More familiar to fans, though, are the shakers that have become an integral aspect of the football experience, complimentary each gameday.

But it all comes at a cost.

Cashing in trash

The UGAAA allocates 7% of its $140,000 promotions budget, or about $9,800, to purchasing new shakers for every gameday, according to Felton. A total of 365,000 shakers are ordered from Valley Decorating incrementally throughout the season, away games included.

With 20,000 shakers allocated for games such as Murray State and Arkansas State, and 55,000 ordered for games such as Notre Dame and South Carolina, Felton said most of the shakers leave the stadium.

The few shakers left are sent to a Jackson County recycling facility, he said.

Because of the material, the shakers are not recyclable in traditional recycling facilities, UGA Office of Sustainability zero-waste intern Avery Lumsden said. The top part of the shaker is made of the same “flimsy” plastic in plastic grocery bags. This material cannot be processed by regular recycling facilities because it can get tangled in the machinery. As for the bottom part — a hard, rigid plastic — depending on the type of plastic it is, Lumsden said the handle also may not be recyclable in normal recycling facilities.

Shaker graphic

Recent UGA alumna Katherine Shayne is the co-founder and CEO of Can I Recycle This?, an artificial intelligence-powered system which answers recycling questions on social media sites. Shayne said the plastics from the shakers are not biodegradable and are harmful to the environment.

“Any plastic material or product that enters the environment that shouldn’t be there can have effects on water systems and on wildlife,” Shayne said. “They’ll be in the environment, in the soil, in the water for forever.”

Sustainable traditions

The simplest solution is for game-goers to refuse the shakers, Lumsden said. However, if they still want to partake in the tradition, Lumsden said they can prolong the life of the shakers by taking better care of them.

“The four R’s of being more conscious is refusing, reducing, reusing and recycling,” Lumsden said. “Another thing they can do is get one of the [shakers], take care of it for a semester and use it for four years.”

Because reusing the shakers is not the most realistic solution, Lumsden said the Athletic Department could start by investing in more durable alternatives.

“Even if they were made out of plastic ... and they were sturdy enough to last, people are still using the pom-poms,” Lumsden said. “The tradition is still there, but they’re not as disposable as they have been.”

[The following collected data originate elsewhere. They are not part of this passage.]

First-principles data

monoclinic BiHgMg2Na7O12Te (space group P2) / first-order quasi-harmonic phonons in HSE06 (with r2SCAN's k-mesh correction) / HSE06 volume at 300 K including vibrational effects: 12.32 Å^3/atom / absolute ratio of negative- to positive-Grüneisen mode contributions to thermal expansion at 300 K (HSE06): 0.00 %
zinc-blende AlAs (space group F-43m) / first-order quasi-harmonic phonons in HSE06 (with r2SCAN's k-mesh correction) / HSE06 volume at 300 K including vibrational effects: 23.09 Å^3/atom / absolute ratio of negative- to positive-Grüneisen mode contributions to thermal expansion at 300 K (HSE06): 26 % [observed: volume = 22.67 Å³/atom (diffraction)]
tetragonal O4SiZr (space group I41/amd) / first-order quasi-harmonic phonons in HSE06 (with r2SCAN's k-mesh correction) / HSE06 volume at 300 K including vibrational effects: 10.97 Å^3/atom / absolute ratio of negative- to positive-Grüneisen mode contributions to thermal expansion at 300 K (HSE06): 14 % / lattice thermal expansion coefficient (1/a)(da/dT) at 300 K using HSE06: 2.3 ppm/°C / HSE06 α_b at 300 K: 2.3 ppm/°C / coefficient of linear thermal expansion α_c along c at 300 K calculated with the HSE06 hybrid functional: 4.1 ppm/°C / HSE06 minimum directional coefficient of thermal expansion α_min at 300 K: 2.3 ppm/°C [observed: volume = 10.94 Å³/atom (diffraction), linear thermal expansion coefficient = 3.7 10⁻⁶/K (single crystal, in the basal plane, average coefficient), linear thermal expansion coefficient = 4.43 10⁻⁶/K (zircon, along c, 313 K)]
ScSbO4 (space group P21/c) / first-order quasi-harmonic phonons in HSE06 (with r2SCAN's k-mesh correction) / HSE06 volume at 300 K including vibrational effects: 11.85 Å^3/atom / absolute ratio of negative- to positive-Grüneisen mode contributions to thermal expansion at 300 K (HSE06): 1 %
CaB2C14 (space group Fmm2) / first-order quasi-harmonic phonons in HSE06 (with r2SCAN's k-mesh correction) / HSE06 volume at 300 K including vibrational effects: 11.76 Å^3/atom / absolute ratio of negative- to positive-Grüneisen mode contributions to thermal expansion at 300 K (HSE06): 17 %
orthorhombic AlDyO3 (space group Pnma) / first-order quasi-harmonic phonons in HSE06 (with r2SCAN's k-mesh correction) / HSE06 volume at 300 K including vibrational effects: 10.23 Å^3/atom / absolute ratio of negative- to positive-Grüneisen mode contributions to thermal expansion at 300 K (HSE06): 0.00 %
hexagonal CuLaO2 (space group P63/mmc) / first-order quasi-harmonic phonons in HSE06 (with r2SCAN's k-mesh correction) / HSE06 volume at 300 K including vibrational effects: 18.20 Å^3/atom / absolute ratio of negative- to positive-Grüneisen mode contributions to thermal expansion at 300 K (HSE06): 27 % [observed: CuLaO2 (R-3m): volume = 18.10 Å³/atom (diffraction)]
CuAl2-type NiTa2 (space group I4/mcm) / first-order quasi-harmonic phonons in HSE06 (with r2SCAN's k-mesh correction) / HSE06 volume at 300 K including vibrational effects: 15.55 Å^3/atom / absolute ratio of negative- to positive-Grüneisen mode contributions to thermal expansion at 300 K (HSE06): 0.00 % [observed: volume = 15.55 Å³/atom (diffraction)]
Ga4Si3P3N13 (space group P-43n) / first-order quasi-harmonic phonons in HSE06 (with r2SCAN's k-mesh correction) / HSE06 volume at 300 K including vibrational effects: 11.29 Å^3/atom / absolute ratio of negative- to positive-Grüneisen mode contributions to thermal expansion at 300 K (HSE06): 7 % / lattice thermal expansion coefficient (1/a)(da/dT) at 300 K using HSE06: 2.5 ppm/°C / HSE06 α_b at 300 K: 2.5 ppm/°C / coefficient of linear thermal expansion α_c along c at 300 K calculated with the HSE06 hybrid functional: 2.5 ppm/°C / HSE06 minimum directional coefficient of thermal expansion α_min at 300 K: 2.5 ppm/°C
calcite-type BO3Sc / first-order quasi-harmonic phonons in HSE06 (with r2SCAN's k-mesh correction) / HSE06 volume at 300 K including vibrational effects: 10.11 Å^3/atom / absolute ratio of negative- to positive-Grüneisen mode contributions to thermal expansion at 300 K (HSE06): 3 % [observed: volume = 9.93 Å³/atom (diffraction)]
rhombohedral B3NO3 (space group R32) / first-order quasi-harmonic phonons in HSE06 (with r2SCAN's k-mesh correction) / HSE06 volume at 300 K including vibrational effects: 10.20 Å^3/atom / absolute ratio of negative- to positive-Grüneisen mode contributions to thermal expansion at 300 K (HSE06): 7 %
tetragonal Be2GaLiSe4 (space group I-4) / first-order quasi-harmonic phonons in HSE06 (with r2SCAN's k-mesh correction) / HSE06 volume at 300 K including vibrational effects: 19.92 Å^3/atom / absolute ratio of negative- to positive-Grüneisen mode contributions to thermal expansion at 300 K (HSE06): 3 %
CaF2-type CoSi2 / first-order quasi-harmonic phonons in HSE06 (with r2SCAN's k-mesh correction) / HSE06 volume at 300 K including vibrational effects: 12.51 Å^3/atom / absolute ratio of negative- to positive-Grüneisen mode contributions to thermal expansion at 300 K (HSE06): 0.00 % [observed: volume = 12.87 Å³/atom (diffraction)]
rhombohedral BeO8Si2Zn3 (space group R3) / first-order quasi-harmonic phonons in HSE06 (with r2SCAN's k-mesh correction) / HSE06 volume at 300 K including vibrational effects: 11.49 Å^3/atom / absolute ratio of negative- to positive-Grüneisen mode contributions to thermal expansion at 300 K (HSE06): 31 %
LiAl2PS2 (space group I-4m2) / first-order quasi-harmonic phonons in HSE06 (with r2SCAN's k-mesh correction) / HSE06 volume at 300 K including vibrational effects: 20.20 Å^3/atom / absolute ratio of negative- to positive-Grüneisen mode contributions to thermal expansion at 300 K (HSE06): 16 % / lattice thermal expansion coefficient (1/a)(da/dT) at 300 K using HSE06: 3.8 ppm/°C / HSE06 α_b at 300 K: 3.8 ppm/°C / coefficient of linear thermal expansion α_c along c at 300 K calculated with the HSE06 hybrid functional: 14.2 ppm/°C / HSE06 minimum directional coefficient of thermal expansion α_min at 300 K: 3.8 ppm/°C
delafossite AlCuO2 (space group R-3m) / first-order quasi-harmonic phonons in HSE06 (with r2SCAN's k-mesh correction) / HSE06 volume at 300 K including vibrational effects: 10.07 Å^3/atom / absolute ratio of negative- to positive-Grüneisen mode contributions to thermal expansion at 300 K (HSE06): 3 % / lattice thermal expansion coefficient (1/a)(da/dT) at 300 K using HSE06: 8.1 ppm/°C / HSE06 α_b at 300 K: 8.1 ppm/°C / coefficient of linear thermal expansion α_c along c at 300 K calculated with the HSE06 hybrid functional: 2.5 ppm/°C / HSE06 minimum directional coefficient of thermal expansion α_min at 300 K: 2.5 ppm/°C [observed: volume = 10.04 Å³/atom (diffraction), linear thermal expansion coefficient = 11 10⁻⁶/K (delafossite, along a), linear thermal expansion coefficient = 4.1 10⁻⁶/K (delafossite, along c)]
monoclinic N4W2Zr (space group Cc) / first-order quasi-harmonic phonons in HSE06 (with r2SCAN's k-mesh correction) / HSE06 volume at 300 K including vibrational effects: 11.40 Å^3/atom / absolute ratio of negative- to positive-Grüneisen mode contributions to thermal expansion at 300 K (HSE06): 0.00 %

The University of South Carolina, for example, hands out towels for fans to wave around. Felton said UGA attempted implementing a towel program in the past, but more trash and cleanup was required.

However, the sustainability issue on gameday is a larger issue than the shakers, said Jessica Mitchell, who also works for Can I Recycle This?. While shakers could be a starting point, Mitchell said sustainable habits on gameday can go beyond the stadium, such as decreasing litter and waste generated from tailgates.

“Even if the problem may not be the most pressing issue of sustainability on campus, I think it could be a good symbol for taking strides to make campus more sustainable,” Mitchell said.

Since the football tradition is embedded in UGA, Shayne said it could be a segue into promoting more sustainable practices.

“This is a good way to start this conversation of how we can be more sustainable in the stadium at football games, where people are already in a good mood, having fun,” Shayne said.